The Syrian army carried out a massacre in the village of Tremseh in which 225 people were killed.

15 July, 2012

The International Committee of the Red Cross officially declared that the Syrian uprising was now a civil war.

27 July, 2012

Government forces and rebels began fighting a battle to capture Syria's largest city, Aleppo. The UN reports that over 200,000 Syrian refugees have now fled Syria, ever since the fighting began.

23 September, 2012

The Free Syrian Army moved its command headquarters from Southern Turkey into rebel controlled areas of northern Syria.

9 October, 2012

The Free Syrian Army seized control of Maarat-ul Naman , a strategic town in Idlib Governorate on the highway linking Damascus with Aleppo.

18 October, 2012

The Free Syrian Army captured the suburb of Douma, the biggest suburb of Damascus. They claimed to have captured more than 50% of Syria’s territory.

19 October, 2012

Wissam al-Hassan, a Brigadier General of the Lebanese Internal Security Forces (ISF) and several others with him died in a car bombing which came to known as the 2012 Beirut Bombing. Since al-Hassan was an ally of the anti-Assad camp in Lebanon, it was widely speculated that Syria or its allies were behind the bombing.

12th December, 2012

Friends of Syria Summit held in Marrakech. The US formally announced that it would recognize the Syrian National Coalition as a legitimate representative of the Syrian people. Britain, France, Turkey and some Gulf states had already announced their endorsements on November, 2012.

13th December, 2012

21 months of war have forced at least 2 million Syrians to leave their home. The Syrian people are living in extremely dismal conditions. With Bashar al-Assad’s regime targeting bakeries, displaced people are starving with the harsh weather adding to their trouble.

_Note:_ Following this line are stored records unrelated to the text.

Computed values

first transition state in the aqueous cleavage of the In-O bond of In(OH)2(H2O)-OSn(OH)3 (a cluster model of an oxide of In, Ga, Zn or Sn, such as IGZO or ITO) by H2O2 (keeping its O-O bond), 3 further explicit waters, etchant at 1 mol/L, a path on which the metal first binds the new group; at this point: In-O forms / ωB97M-V/SMD//B3LYP-D4 / WBI of the In–O bond to the leaving group: 0.38 / intrinsic atomic orbital (IAO) charge on the In center: 1.59 e / IAO-derived partial atomic charge on the O being displaced: -0.87 e / Wiberg bond index (WBI) for the incipient In–O bond: 0.09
Task: estimate the BLYP result for IrSn2 [Fm-3m] (+1.6% biaxial strain in the (001) plane).
Answer: electronic DOS in a window of about ±0.2 eV centered on the Fermi energy 0.492 states/eV per atom, mean Fermi velocity ⟨vF⟩ 6.654 10⁵ m/s, E(ε) − E(0) 5.226 meV atom⁻¹ and mean in-plane stress (negative in compression) 2.191 GPa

Simulation summary

crystal  space group  case  functional  cell volume per atom [Å³/atom]
BSi2P  I-42d  at 4 GPa  vdW-DF3-opt1  15
RuNiAgAl2  #107  +0.75% (001) biaxial strain  PBEsol  14
CdZn2STe2  #119  [001] axis strained uniaxially by -1.5%  r2SCAN  27
KIrS2  #160  -  PET-OMAD-S+D3(BJ) (machine-learned potential)  19
ordered GeSe0.5S0.5  #26  -  rVV10  24
ordered In0.25Ga0.75As  #115  -  MS2  24
Ti2ZnSn  #123  -  PBEsol  17
ZrAg5O3  #157  -  HSE06  16
InSc  #123  -  PBEsol  22
CsNaCdSnS4  #82  -  MS0  29
HfTiZn4Al2  P-6m2  -  r²SCAN+SOC  16
Pd3InC  Pm-3m  -  HSE06  14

We ran PBE on Sr2MgWO6 in I4/m (at 10 GPa) and found that its volume per atom is 11.9 Å³/atom.
We ran PBEsol on TiAlO3 in No. 161 (uniaxial strain ε = +1% along [1-100]) and found that its mean lateral strain ε_lat is -0.338 %.
When normal spinel magnesium indium oxide is calculated with PET-OMat-S (machine-learned potential) (remark: without LO-TO splitting), the highest-frequency Γ mode without LO–TO splitting is 561 cm^-1.
We ran PBE+D3 on Ba2CaAs2 in No. 36 and found that its conduction-band effective mass is 0.37 m_e.
When AlBAs2 in I212121 (-3% uniaxial strain along [001]) is calculated with r2SCAN, the distance from As to its farthest first-shell neighbor is 2.134 Å and the mean lateral strain ε_lat is 0.855 %.
When Sc3Al2InN6 in No. 157 is calculated with PBEsol, the crystallographic density Dx is 4.146 g/cm^3, the mean distance to the closest neighbouring atom is 1.978 Å, the unit cell dimension a is 5.897 Å, the c-axis lattice parameter is 5.156 Å and the average of the 4 shortest interatomic distances from the Sc site is 2.067 Å.
We ran LDA on NaLiTa2O6 in No. 25 and found that its volume per atom is 12.1 Å³/atom.
We ran r2SCAN on Si4C3Ge in No. 156 and found that its N(E) within ~0.2 eV of EF is 0.192 states/eV per atom.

First-principles data

crystal, symmetry, case, functional, remark, result, observed
CoFe, Pm-3m, "(110) surface, 11.6 Å film", DFT-PBEsol, "doubtful: the cells may differ in a second way, such as a distortion that only some of them made, so their differences needn't come from the stated change", electron work function 4.94 eV, -
Ba₂N (dibarium nitride), "R-3m, no. 166", "(11-20) facet, film 4.0 angstroms in thickness", DFT-PBEsol, -, surface energy 0.47 J m⁻², -
Cl5 K1 Sn2, "Fmmm, no. 69", "Liᵢ⁰ defect, calculated in a cell of 32 atoms", DFT-PBE, -, maximum displacement of a host atom from its unrelaxed position 0.815 Å, -
ilmenite cadmium metastannate, "R-3, no. 148", "(0001) facet, film 5.0 angstroms in thickness", DFT-PBEsol, -, calculated E_g (direct) 1.983 eV, "bulk CdSnO3 (ilmenite, R-3): band gap 3.07 eV"
ilmenite-type MgSnO3, R-3, "(0001) surface, 18.8 Å film", DFT-PBEsol, -, ionisation energy 6.15 eV, -
ordered Sn₀.₅Ge₀.₅O₂, "I4₁md, no. 109", "(110) facet, film 4.7 angstroms in thickness", PBE+D3, doubtful: it includes the strain energy of another functional's geometry, surface energy 1.04 J m⁻², -
C1 N3 Ti4, "Cmmm, no. 65", "V_Ti⁰ defect (next to 1 C and 5 N), calculated in a cell of 32 atoms", DFT-PBEsol, -, "near-Fermi-level density of states (DOS, window half-width ≈ 0.4 eV) 0.306 states/eV per atom", -
TaGe₂ (tantalum digermanide), "P3₂12, no. 153", "Ta_Ge⁰ defect, calculated in a cell of 27 atoms", DFT-PBEsol, -, "near-Fermi-level density of states (DOS, window half-width ≈ 0.4 eV) 0.355 states/eV per atom", -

Simulation summary

* 1T-PtSe2 (P-3m1), under 1.5 GPa pressure: PBE+D3(BJ) density of states within about 0.2 eV of the Fermi level 0.249 states/eV per atom
* ordered NiSi0.25Ge0.75 (Pm): DFT-PBE density of states within about 0.2 eV of the Fermi level 0.321 states/eV per atom
* Ti3SeS2 (P-6m2), uniaxial strain ∥ [0001]: +0.5%: GFN1-xTB (tight binding) density of states within about 0.2 eV of the Fermi level 2.504 states/eV per atom, energy relative to the unstrained cell -0.237 meV/atom, uniaxial stress, positive in tension 0.545 GPa
* Ag3CdNiSe4 (P-43m): DFT-PBE density of states within about 0.2 eV of the Fermi level 0.706 states/eV per atom, spin polarisation near the Fermi level 6.32 %, largest spin moment on one atom 0.670 μB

Russia, which had extended unwavering diplomatic and military support, admitted for the first time that Bashar al-Assad’s troops were gradually losing ground and faced threat of a defeat at the hands of the rebels.

26th December, 2012

The head of the Syrian Military Police Abdelaziz Jassim al-Shalal defected from the army and declared allegiance to the rising against President Bashar al-Assad.

Russia announces that it’ll host Syria peace envoy Lakhdar Brahmi this week after Syrian officials held talks in Moscow to try to agree to a plan to end the 21 month old long conflict.